Hi everyone,
I am working on a classification problem in the automotive domain.
The goal is to predict which Base Component (BC) a new Functional Component (FC) belongs to.
Each FC has:
- 
a short name (abbreviated identifier)
 - 
a long name (short English description)
 - 
known hierarchy fields like AC, MC, GC, etc. (some may be empty)
 
The task:
Given the short FC name and its long name, predict the BC it belongs to.
The goal is to train a model to:
Take FC short name + long name as input and predict the BC it belongs to.
My training data has a hierarchical structure: AC → BC → MC → GC → FC, but for prediction I only have access to the FC name and description.
Additional Context:
- 
I have a glossary mapping abbreviations to full terms (e.g., “Accr” → “Accelerator”, “MoF” → “Function Monitoring”)
 - 
Technical domain: Automotive software architecture
 - 
The naming follows specific conventions with underscores, prefixes, and technical abbreviations
 
Questions:
- 
What’s the best approach for this hierarchical classification with mixed naming patterns?
 - 
Should I use transformer models or traditional ML with feature engineering?
 - 
Any experience with similar technical domain classification problems?
 
Dataset Structure
AC     → Top-level application layer
├── BC         → Main functional subsystem [TARGET LABEL]

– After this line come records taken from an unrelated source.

Relaxed structures from a DFT study of gaseous BiMe; name: methylbismuth

They can include metastable forms and fragments. An ion may have rearranged or come apart. Learned potentials proposed many of the starting structures.

The neutral form of BiMe (1 Bi, 1 C and 3 H atoms, triplet), relaxed in ωB97X-D3(BJ):
5
pbc="F F F"
Bi -1.848 0.375 -0.708
C 0.21 -0.043 0.081
H 0.665 -0.851 -0.493
H 0.148 -0.335 1.129
H 0.825 0.854 -0.008

The cation of BiMe (1 Bi, 1 C and 3 H atoms, charge +1, doublet), relaxed in ωB97X-D3(BJ):
5
pbc="F F F"
Bi -0.999 -1.231 1.152
C 0.095 0.153 -0.134
H 1.129 -0.213 -0.155
H 0.082 1.16 0.284
H -0.307 0.132 -1.147

The anion of BiMe (1 Bi, 1 C and 3 H atoms, charge -1, doublet), relaxed in ωB97X-D3(BJ):
5
pbc="F F F"
Bi -1.898 0.369 -0.726
C 0.215 -0.033 0.093
H 0.651 -0.848 -0.493
H 0.182 -0.337 1.141
H 0.849 0.849 -0.015

S 10.901 4.207 7.338
S 14.544 4.199 7.347
S -1.814 7.335 7.336
S 1.816 7.335 7.336
S 5.451 7.341 7.338
S 16.35 7.341 7.337
S 9.085 7.35 7.345
S 12.716 7.35 7.345
S -3.636 10.487 7.32
S 0.001 10.486 7.314
S 3.638 10.487 7.321
S 7.273 10.492 7.34
S 14.528 10.492 7.339
S -5.457 13.643 7.328
S -1.818 13.638 7.307
S 1.82 13.638 7.307
S 5.459 13.643 7.329
S -3.64 16.789 7.321
S 0.001 16.79 7.308
S 3.642 16.789 7.321
S 5.446 1.06 7.355
S 16.355 1.06 7.355
S 0.001 4.181 7.369
S 3.626 4.188 7.366
S 18.175 4.188 7.366
S 10.901 10.511 7.363
S 9.093 13.64 7.37
S 12.708 13.64 7.369
S -7.283 16.799 7.356
S 7.284 16.799 7.357
S 1.77 1.023 7.453
S 20.032 1.023 7.453
S 10.901 16.844 7.46
Hf -3.631 12.59 8.749
Hf 0.001 12.59 8.741
Hf -1.814 15.737 8.743
Hf 1.815 15.737 8.743
Hf 3.666 0.016 8.803
Hf 7.278 0.002 8.766
Hf 10.901 0.008 8.752
Hf 14.524 0.002 8.766
Hf 18.136 0.016 8.804
Hf -1.824 3.165 8.824
Hf 1.825 3.164 8.824
Hf 5.455 3.157 8.809
Hf 9.086 3.153 8.772
Hf 12.716 3.153 8.771
Hf 16.347 3.157 8.809
Hf -3.634 6.303 8.779
Hf 0.001 6.298 8.783
Hf 3.635 6.303 8.78
Hf 7.27 6.3 8.779
Hf 10.901 6.3 8.781
Hf 14.532 6.3 8.778
Hf -5.451 9.443 8.768
Hf -1.816 9.445 8.756
Hf 1.818 9.445 8.757
Hf 5.453 9.443 8.769
Hf 9.085 9.446 8.785
Hf 12.716 9.446 8.785
Hf -7.258 12.587 8.779
Hf 3.632 12.589 8.75
Hf 7.26 12.587 8.78
Hf 10.901 12.593 8.834
Hf -9.069 15.715 8.803
Hf -5.445 15.738 8.772
Hf 5.447 15.738 8.773
Hf 9.07 15.715 8.804
Hf 0 0.016 8.956
S 7.281 2.096 10.216
S 10.901 2.096 10.204
S 14.521 2.096 10.216
S 9.084 5.247 10.215
S 12.717 5.247 10.214
S -1.82 5.274 10.236
S 1.821 5.274 10.236
S 5.452 5.26 10.225
S 16.349 5.26 10.224
S -3.628 8.404 10.205
S 0.001 8.407 10.201
S 3.629 8.404 10.206
S 7.262 8.397 10.217
S 10.901 8.394 10.222
S 14.54 8.397 10.216
S -5.434 11.541 10.203
S -1.812 11.546 10.186
S 1.813 11.546 10.186
S 5.435 11.541 10.204
S 9.069 11.538 10.233
S 12.733 11.538 10.233
S -7.237 14.671 10.227
S -3.62 14.685 10.19
S 0.001 14.686 10.179
S 3.621 14.685 10.191
S 7.239 14.671 10.228
S -5.412 17.826 10.221
S -1.806 17.826 10.191
S 1.807 17.826 10.191
S 5.413 17.826 10.222
S 3.65 2.108 10.258
S 18.152 2.108 10.258
S 0.001 2.2 10.313
S 10.901 14.692 10.265
S -8.921 17.758 10.328
S 8.923 17.759 10.328
Au 10.904 18.451 11.693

├── MC→ Optional submodule layer
├── GC  → Optional function grouping
└── FC (Functional Component) → Specific function [INPUT]
An example of how my actual data is like(this is not my real data)
AC BC MC GC FC FC_Description
AppLayer - - - - Application Layer
AppLayer AppSup - - - Application Supervisor
AppLayer AppSup EngSync - - Engine Synchronization Controller
AppLayer AppSup EngSync - EngSync_Adapter Software Adapter Component
AppLayer AppSup EngSync - EngSync_CamEvtCfg Camshaft Event Configuration Module
AppLayer AppSup EngSync - EngSync_Monitor Engine Sync Controller Monitoring
AppLayer AppSup EngSync - EngSync_TaskHandler Task Activation Handler
AppLayer AppSup HiSvc - - High-Level Service Library
AppLayer AppSup HiSvc - HiSvc_Library High-Level Service Library
AppLayer AppSup HiSvc SecComm SecComm_Adapter Secure Communication Adapter
AppLayer AppSup PwrMod - - Power Mode Manager
AppLayer AppSup PwrMod PwrCoord - Power Mode Coordinator Functions
AppLayer AppSup PwrMod PwrCoord PwrCoord_Periph Power Mode Coordinator Peripherals
AppLayer AppSup SafeFunc FuncMon - Function Monitoring
AppLayer AppSup SafeFunc FuncMon FuncMonAccel_BrkCheck Accelerator Brake Plausibility Check
AppLayer AppSup SafeFunc FuncMon FuncMonAir_AddFunc Additional Air Monitoring Function
AppLayer AppSup SafeFunc FuncMon FuncMonAir_Charge Relative Air Charge Monitoring
AppLayer AppSup SafeFunc FuncMon FuncMonBrake Brake System Monitoring
AppLayer AppSup SafeFunc FuncMon FuncMonBrake_Hardware Brake Hardware Input Monitoring
AppLayer AppSup SafeFunc FuncMon FuncMonBrake_System Brake System Safety Monitor
AppLayer AppSup SafeFunc FuncMon FuncMonBase_Speed Speed Signal Monitoring
- MC and GC columns can often be empty.
 - Some FCs start with their BC name, others start with GC or MC identifiers, and a few start with completely unrelated prefixes.
 - FC long names describe functionality
 
The FC names follow different patterns:
- 
Direct BC naming: starts directly with BC name
 - 
MC-based naming: starts directly with MC name
 - 
GC-based naming
 - 
Mixed patterns: fc name starts with completely different identifer
 
Available Resources:
- 
The dataset includes the following columns: AC, BC, MC, GC, FC, and FC task — where FC is the structured short identifier, FC task is its descriptive English text, and BC is the target label to be predicted.
 - 
A complete glossary mapping abbreviations to full terms.
 
I’m currently unsure what preprocessing or embedding strategy would work best to identify the correct BC for a new FC. Could anyone please guide me on the right process or steps to follow for this type of structured + text-based classification problem?
After this part, my mentor also wants me to build a RAG (Retrieval-Augmented Generation) pipeline on top of it so if you could also suggest any pipeline or architecture that would fit this kind of dataset (even a simple one), that would be amazing. I am lost and any pointers or any example workflows would really help me move forward.